The basic principle behind the rate limiting is that is that after sending a packet, one should sleep for some time before sending the next packet, to create gaps on the wire. However, there are a number of challenges:

Checking the time has some cost, and sleeping has quite a large cost. Sleeping after every packet can add so much cost that one can’t keep up with the desired rate.
The OS can be late to wake up the process after a sleep. If not compensated for, this oversleeping time will reduce the achieved rate.
Naïvely catching up from oversleeping by transmitting as fast as possible can lead to a large burst of back-to-back packets that overwhelm the receiver.

The first point is addressed by sending several packets at a time without sleeping in between. Apart from reducing the number of sleeps, this also allows multiple packets to be batched together for transmission with APIs such as sendmmsg(). This is the burst_size parameter in StreamConfig.

The remaining points are handled by using two rates: the “standard” rate that the user requested, and a “catch-up” rate that is used when it is necessary to catch up after oversleeping, and which is specified indirectly via the burst_rate_ratio parameter in StreamConfig.

Note

While both parameters have “burst” in the name, they control two different bursting mechanisms: sending small amounts with no sleeping at all, and sending larger amounts at the burst rate to catch up on oversleeping.

The two rates are managed by keeping two lower bounds for sending the next burst. For the standard rate, the time is incremented after each burst according only to the size of the burst, without considering actual transmission times. For the burst rate, the time for the next burst is the time that the current burst was actually sent plus the size over the rate.

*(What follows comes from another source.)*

Relaxed surfaces of TaC2NbS2LiZr (P63mc)

Miller indices refer to the conventional cell with roughly a = 3.3 Å, c = 23.0 Å. A slab's termination, or an adsorbate's site, needn't be the most stable one. Unless it was free, the lattice is the bulk crystal's, which may come from another functional.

The above all assumes that the producer always has some data to send, but in some applications the sender may go dormant for some extended time. When it starts again, a naïve implementation might interpret this dormant period as oversleeping and switch to the burst rate to catch up. To avoid this, the rate mechanism handles this case specially by adjusting the standard rate lower bound such that no catching up is required.

State machine

The writer is a state machine which the following states:

New: freshly constructed. Nothing happens in this state, because the associated stream has not yet been set.
Active: The writer is either executing code or has made internal arrangements to be woken up (for example, it has asynchronously sent some packets and is waiting for the completion handler).
Sleeping: The rate limiter is sleeping.
Empty: All the queued heaps have been sent, and we are waiting for the user to provide more.

Figure made with TikZ

State transitions

The transitions from Active are labelled by the return value from spead2::send::writer::get_packet(). Transitions back to Active are achieved by calling spead2::send::writer::wakeup().

Time precision

Even though sleeping is not very precise, it has turned out to be necessary to do time arithmetic with very high (sub-nanosecond) precision. The reason is that standard rate lower bound will typically be incremented by the same amount for each burst, and hence any rounding error will be in the same direction each time. As an example, suppose the desired rate is 40 Gb/s, and each burst is 65536 bytes. Then the time between bursts should be 13107.2 ns. If arithmetic were done at nanosecond precision, that would round to 13107 ns each time, giving an actual rate of 40.0006 Gb/s. The higher the rate or the smaller the burst, the greater the relative error.

This is handled by representing absolute times as the sum of two parts: a time_point of the timer class (typically nanosecond resolution), and an additional correction in double precision (always between 0 and 1 units of time_point). When actually sleeping, only the first (“coarse”) part is used, since that is all the precision that can be given to the timer. The correction term accumulates the rounding errors so that they do not get lost. Keeping the correction in the interval [0, 1) simplifies comparison of precise times.